I stopped, reread the words. Then I began to hum, remembering the song from my own childhood and seeking to remember the rest of the words. In that moment, I felt the true weight of Edwidge Danticat’s message and a deep feeling of understanding about her purpose for writing the short stories compiled in Krik? Krak! 


In each of these stories, beginning with Children of the Sea, Danticat tells a tale of agony, writing of events and states of being that most American born individuals cannot begin to imagine, and, on the surface cannot relate to.  However, in each story, Danticat somehow finds the common element of humanity.  By minimizing individualism through the creation of characters, that, even when they have names, could be anybody, she gives a voice to the masses. Danticat provides an intricate portrayal of humanity and the endless search for a place to anchor our identity—something that is a part of every human experience.

In Children of the Sea, the two main characters—a young man and a young girl—narrate through letters to one another, though neither will ever receive these writings.  Their separation has come in the wake of the creation of the Tonton Macoutes, a military force given nearly full power by President Duvalier (though this actuality is not mentioned explicitly in the story). The young man, who spoke out against the violence and Duvalier’s rule, has escaped Haiti on a boat headed for the United States.  Everyone on board is lacking food and quickly becoming ill; Danticat describe the characters’ condition when she says, “…since there are no mirrors, we look at each other’s faces to see just how frail and sick we are starting to look” (9).  In this line, she truly minimizes the individualism of each character, as each one must look into the eyes of another to understand his or her own state of being.  In their situation, any of the refugees could be any other individual fleeing the circumstances they left behind.
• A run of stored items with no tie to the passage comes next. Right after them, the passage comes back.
First-principles data

According to DFT-HSE06, monoclinic InPaO$_{4}$ (C2/c, No. 15) has a theoretical E$_{g}$ of 4.56 eV.
At the DFT-r2SCAN level, monoclinic LaYTiO$_{5}$ (P2$_{1}$/c, No. 14) shows a heat of formation of -3.65 eV/atom.
According to PBEsol+DMFT at 600 K with a fixed double counting, La2FeNiSi2 (P4/nmm) (double counting: fixed, kelvin: 600) has a relative DMFT spectral weight of the magnetic ions at the poorer gap edge (taken as 0 for no gap or a gap set by a wide band) of 0.00 %.
According to DFT-r2SCAN, trigonal ZnMo$_{2}$O$_{5}$ (P3m1, No. 156) has a heat of formation of -2.00 eV/atom.
At the DFT-PBEsol level, rhombohedral Mg$_{5}$Nb$_{3}$O$_{12}$ (R3c, No. 161) shows a bulk modulus K of 160 GPa.
At the r2SCAN+U level, monoclinic Mn$_{3}$F$_{8}$ (P2$_{1}$/c, No. 14) shows a net magnetization of 1.18 μB/atom.
According to DFT-r2SCAN, tetragonal Ba$_{2}$CuZrN$_{3}$ (P4mm, No. 99) has a heat of formation of -1.04 eV/atom.
According to r2SCAN+rVV10, the (310) surface of PbSn3Te4 (Pm-3m) has a γ$_{surf}$ of 0.37 J/m².
At the DFT-r2SCAN level, cubic perovskite BaNbO3 (Pm-3m) shows a heat of formation of -3.12 eV/atom.
According to DFT-r2SCAN, PtAu2O5 (P2/m) (remark: the magnetic order is undecided) has a max. atomic moment of 0.22 Bohr magnetons, a J$_{s}$ of 0.07 T, an abs(P(E$_{F}$)) of 37 % and an energy change from FM to the most stable non-FM ordering of 2 meV per magnetic atom.
According to DFT-r2SCAN, ZnZrO3 (Pc) has a heat of formation of -2.88 eV/atom.
At the DFT-r2SCAN level, trigonal Ti$_{5}$MoC$_{2}$N$_{4}$ (P-3m1, No. 164) shows a cell volume per atom of 9.7 Å³ per atom.
According to DFT-PBEsol, tetragonal La$_{2}$BiCoTiN$_{3}$ (P4/nmm, No. 129) has a bulk modulus K of 112 GPa.
At the DFT-r2SCAN level, Ti3SiN2 (P63/mmc) shows a cell volume per atom of 11.3 Å³ per atom.
According to DFT-r2SCAN, orthorhombic GaOsO$_{4}$ (Cmmm, No. 65) has a max. atomic moment of 0.43 Bohr magnetons, a J$_{s}$ of 0.00 T and an energy change from FM to the most stable non-FM ordering of -9 meV per magnetic atom.
According to r2SCAN+U+rVV10, triclinic CuZn$_{9}$O$_{10}$ (P1, No. 1) has a bulk modulus K of 151 GPa.
At the DFT-r2SCAN level, TaGa2Ge2 (P42/m) shows a net magnetization of 0.00 μB/atom.
At the DFT-r2SCAN level, cubic Ba$_{2}$MgTeO$_{6}$ (Fm-3m, No. 225) shows a modulus of rigidity (G) of 80 GPa and an elastic modulus of 198 GPa.
According to DFT-r2SCAN, the (120) facet of tetragonal Co$_{4}$Rh (I4/m, No. 87) has a γ$_{surf}$ of 2.50 J/m².
According to DFT-r2SCAN, MnScZrS4 (Imma) has a modulus of rigidity (G) of 27 GPa and an elastic modulus of 74 GPa.
At the DFT-r2SCAN level, tetragonal titanium(IV) oxide (P4$_{2}$/nnm, No. 134) shows an ion-clamped dielectric constant (r²SCAN) of 3.64. Experiment gives TiO2 (rutile, P42/mnm) an electronic permittivity of 7.37 (weighted mean over directions).
According to DFT-r2SCAN, CaNb2O4 (Pbcm) (element: Li) has an interstitial lithium storage capacity of 46 mAh/g.
According to r2SCAN+rVV10, rhombohedral Mg$_{3}$Rh$_{2}$Sb$_{4}$ (R3, No. 146) has a heat of formation of -0.43 eV/atom.
According to DFT-r2SCAN, triclinic YScZrO$_{5}$ (P-1, No. 2) has a heat of formation of -3.81 eV/atom.
At the r2SCAN+rVV10 level, orthorhombic hafnium dinitrate oxide (Pnma, No. 62) shows a density ρ of 4.23 g/cc, a ΔE vs. competing phases of 20 meV per atom and a cohesive energy (E$_{coh}$) of 4.93 eV/atom.
According to r2SCAN+rVV10, triclinic PdIn$_{2}$SiSe$_{6}$ (P-1, No. 2) has a cell volume per atom of 25.3 Å³ per atom.
According to r2SCAN+rVV10, GaP3N6 (P1) has a heat of formation of -0.57 eV/atom.
At the r2SCAN+U level, the (011) facet of orthorhombic TiV$_{2}$O$_{4}$ (Imma, No. 74) shows a γ$_{surf}$ of 1.58 J/m².
According to r2SCAN+rVV10, TaNb2Te5 (C2221) has a heat of formation of -0.48 eV/atom.
At the r2SCAN+rVV10 level, monoclinic NiScAlS$_{4}$ (Cm, No. 8) shows a density ρ of 3.50 g/cc, a ΔE vs. competing phases of 76 meV per atom and a cohesive energy (E$_{coh}$) of 4.91 eV/atom.
At the r2SCAN+DMFT at 600 K with a fixed double counting level, orthorhombic Nb$_{3}$CrMn$_{2}$Si$_{3}$ (Amm2, No. 38) (double counting: fixed, bands: r2scan, kelvin: 600) shows a relative DMFT spectral weight of the magnetic ions at the poorer gap edge (taken as 0 for no gap or a gap set by a wide band) of 0.00 %.
According to DFT-PBEsol, tetragonal La$_{2}$PdGe$_{2}$ (I4$_{1}$md, No. 109) has a density ρ of 7.38 g/cc and an electronic DOS g(E$_{F}$) of 0.75 per eV per atom.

In the other three stories—Nineteen Thirty-Seven, A Wall of Fire Rising, and Night Women—Danticat tells stories of equal, unheard despair.  Women whose heads are shaven in prison, so that “…they looked like crows, like men” (39); a father, who leaves behind a wife and son of whom he is proud, after experiencing a moment of freedom; a mother, who shares the desire of every mother that her son will “…forget that we live in a place where nothing lasts” (86).  And yet, as in Children of the Sea, emerging from each story, through the pain and the sorrow, are the simple moments of beauty, escape, and imagination that sustain us.  And that line—“ Kompe Jako, dome vou? Brother Jacques, are you asleep” (87)?—that connects each and every person, every child who lost a beloved parent, who memorized lines for a school play, who learned that simple madrigal.  In this, every child and every adult has a voice through someone else, and in the first part of Krik? Krak!, Edwidge Danticat emancipates the silenced voice of humanity in Haiti.